1. 18

  2. 4

    It’s always been slightly weird to me that all these patch algorithms seem to operate at the level of individual lines of text, yet programs are not semantically broken up into lines.

    Fortunately for VCS systems, programmers tend to write programs so that semantically separate chunks are on successive lines, so these merge algorithms do the right thing most of the time. But wouldn’t an algorithm that was capable of breaking patches on lexical boundaries for the programming language in question give better results?

    1. 2

      AFAIK even semantic merging of XML documents is still a hard problem being researched in academia. Perhaps with some more advanced AI, we’ll eventually get there…

      1. 2

        Yes, but it would no longer be a general difftool; you now need to know which lexer to use. Eg Git supports choosing a difftool based on file extension.

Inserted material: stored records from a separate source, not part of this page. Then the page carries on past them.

First-principles data

Task: estimate the PBEsol result for trigonal ordered In₀.₂₅Al₀.₇₅Bi (P3m1).
Answer: volume 33.4 Å³/atom

Task: estimate the DD-r²SCANH result for CsSiH2 (C2).
Answer: computed band gap 4.09 eV

Task: estimate the MACE-MPA-0 (machine-learned potential) result for tetragonal indium silver tin antimonide In₂Ag₂SnSb (P4mm) (remark: without LO-TO splitting).
Answer: top optical phonon 117 cm-1

Task: estimate the HISS result for rhombohedral magnesium mercury telluride MgHg₆Te₇ (R3m) (+1.6% uniaxial deformation along [0001], cell otherwise fixed).
Answer: computed band gap 0.43 eV

Q: What does PBEsol give for InAl4P5 (R3m)?
A: The lowest optical phonon at the zone centre (negative if imaginary) is 51.11 cm⁻¹, the mean electronic relative permittivity is 8.736, the mean lattice thermal conductivity at 300 K is 30.90 W/(m K), the lattice thermal conductivity across the c axis at 300 K is 40.03 W/(m K), the mean lattice thermal conductivity at 300 K with a single isotope of each element is 30.94 W/(m K) and the long-wavelength refractive index (mean over directions) is 2.956.

Q: What does PBEsol give for PdAgCu (P3m1)?
A: The elastic Debye temperature is 310.1 K.

Q: What does PBEsol give for BaSc2Mg (Fm-3m)?
A: The lowest optical phonon at the zone centre (negative if imaginary) is 96.67 cm⁻¹.

Task: estimate the WC result for B1 hafnium monocarbide.
Answer: volume 12.3 Å³/atom

Task: estimate the HSE06 result for trigonal Cd₅Cu intermetallic (P3̄m1) (lattice parameters set to Ag₅Cu values).
Answer: computed band gap 0.00 eV

Q: What does PET-OMat-S (machine-learned potential) give for orthorhombic copper molybdenum nitride Cu₃MoN₄ (Pmn2₁)?
A: The energy of formation is 0.29 eV/atom.

Q: What does HSE12s+SOC give for monoclinic Cu₅Sn intermetallic (P2/m)?
A: The density of states within about 0.4 eV of the Fermi level is 0.214 states/eV per atom.

Task: estimate the PBEsol result for orthorhombic lanthanum copper silicide La₂CuSi (Pmmm).
Answer: lowest optical phonon at the zone centre (negative if imaginary) 62.43 cm⁻¹

Q: What does LDA give for hexagonal tantalum tin selenide TaSnSe₂ (P6̄m2) (remark: doubtful: it includes the strain energy of another functional's geometry)?
A: The energy of formation is -0.66 eV/atom.

Q: What does PET-MAD-S 1.6+D3(BJ) (machine-learned potential) give for cubic francium cesium titanium chloride FrCsTiCl₆ (F4̄3m)?
A: The energy of formation is -2.24 eV/atom.

Q: What does r2SCAN give for tetragonal beryllium cadmium oxide BeCdO₂ (I4̄2d) (at a pressure of 6 GPa)?
A: The lowest optical phonon at the zone centre (negative if imaginary) is 126.1 cm⁻¹, the mean lattice thermal conductivity at 300 K is 8.880 W/(m K), the lattice thermal conductivity across the c axis at 300 K is 9.142 W/(m K), the lattice thermal conductivity along the c axis at 300 K is 8.358 W/(m K) and the mean lattice thermal conductivity at 300 K with a single isotope of each element is 9.086 W/(m K).

Q: What does PET-OMAD-S (machine-learned potential) give for hexagonal scandium palladium silicide ScPdSi (P6̄m2)?
A: The shear modulus (Hill average) is 66.07 GPa, the Young's modulus (Hill average) is 168.8 GPa, the elastic constant C11 is 256.1 GPa, the elastic constant C12 is 110.0 GPa, the elastic constant C13 is 69.30 GPa and the elastic constant C33 is 166.4 GPa.

Q: What does PBE0+SOC give for Cd2ScBiO6 (R3)?
A: The lowest optical phonon at the zone centre (negative if imaginary) is 91.55 cm⁻¹.

Task: estimate the r2SCAN result for tetragonal hafnium tantalum carbide Hf₃TaC₄ (P4/mmm).
Answer: density 13.12 g/cm³, mean distance to the nearest neighbour 2.266 Å, lattice constant a 3.249 Å, lattice constant c 9.168 Å and mean distance from the Ta site to its 6 nearest neighbours 2.276 Å

Task: estimate the GAM result for rhombohedral barium magnesium telluride Ba₄MgTe₅ (R3̄m).
Answer: hole mass (harmonic mean over directions) 0.485 m_e

Q: What does HSE06 give for tetragonal MgAl intermetallic (P4/mmm)?
A: The computed band gap is 0.00 eV.
Measurements on MgAl (phase not stated) find a band gap of 0 eV (metallic, no gap).

Q: What does MACE-MPA-0 (machine-learned potential) give for monoclinic Ca₄PCl₅ (C2/m) (-1% axial strain in the [100] direction)?
A: The volume is 28.6 Å³/atom.

Q: What does r2SCAN give for tetragonal magnesium silver tin sulfide MgAg₂SnS₄ (P4̄2m) (under biaxial strain of -2% in the (001) plane)?
A: The computed smallest direct gap is 0.979 eV.

Task: estimate the r2SCAN result for monoclinic CdGa₂Se₂Te₂ (C2).
Answer: volume 29.5 Å³/atom

Task: estimate the HSE06 result for rhombohedral ordered In₀.₄Al₀.₆As₀.₆P₀.₄ (R3m).
Answer: volume 24.0 Å³/atom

        Given that different versions of the same language can have different rules, you will soon have a difficult task maintaining a list of known digging tools ?

        1. 2

          Sure, but at the same time we’re currently in a situation where whether a merge is correct can depend on the indentation choice the programmer made. That’s not exactly an ideal situation either!

        2. 1

          If your comment means “why don’t the tools know about the structure of the language”, the problem is - languages change. Syntactic constructs get added and removed, so the parser for code today may not parse that same code a year down the line. Thus baking language specific constructs also requires baking a lot more information in, and potentially dealing with diffs between two different schemas of ASTs, rather than just two different ASTs of the same schema.

        3. 2

          I would love to see a merge(1) style tool that uses this algorithm. This could then be plugged into any VCS.

          any real VCS needs to deal with a lot of tedious details (directories, binary files, file renaming, etc.).

          I would not call them “tedious details”. These are actually the “hard problems” you’re left with once textual merging is working.

          1. 1

            I would love to see a merge(1) style tool that uses this algorithm.

            I don’t think that’s possible without the patch history in a darcs or pijul repository.

            1. 1

              Ah, OK. That makes it more complicated than I thought it would be.

              1. 1

                You could probably reconstruct it from a git change history, but it would be very expensive & any cherry-picking or merging prior to the merge you’re trying to do will introduce ambiguity.

            2. 1

              I think the point of the paper / blog posts is that git / svn / mercurial / diff3 / meld style textural merging isn’t working!

              You can solve things like file renaming with a similar approach to the patch tracking that pijul already does. Binary files are just a pain regardless :)

              1. 1

                Yes, another solution to versioned file renaming (with branching and merging) would be very welcome.

                In SVN’s design it cannot really be solved, it can only be worked around.

                Git punts on the entire problem by instead guessing where content has gone to (which works most of the time but not always).

                Some systems (e.g. ClearCase) assign IDs to objects and then keep track of which ID sits at which path. That does not scale to distributed systems and edge-cases remain terribly complicated because moving things between directories allows for essentially arbitrary differences in tree constellations – and just like with text, merging arbitrary tree changes 100% correctly all the time is hard.

                My BSc thesis was dealing with this subject and barely scratched the surface.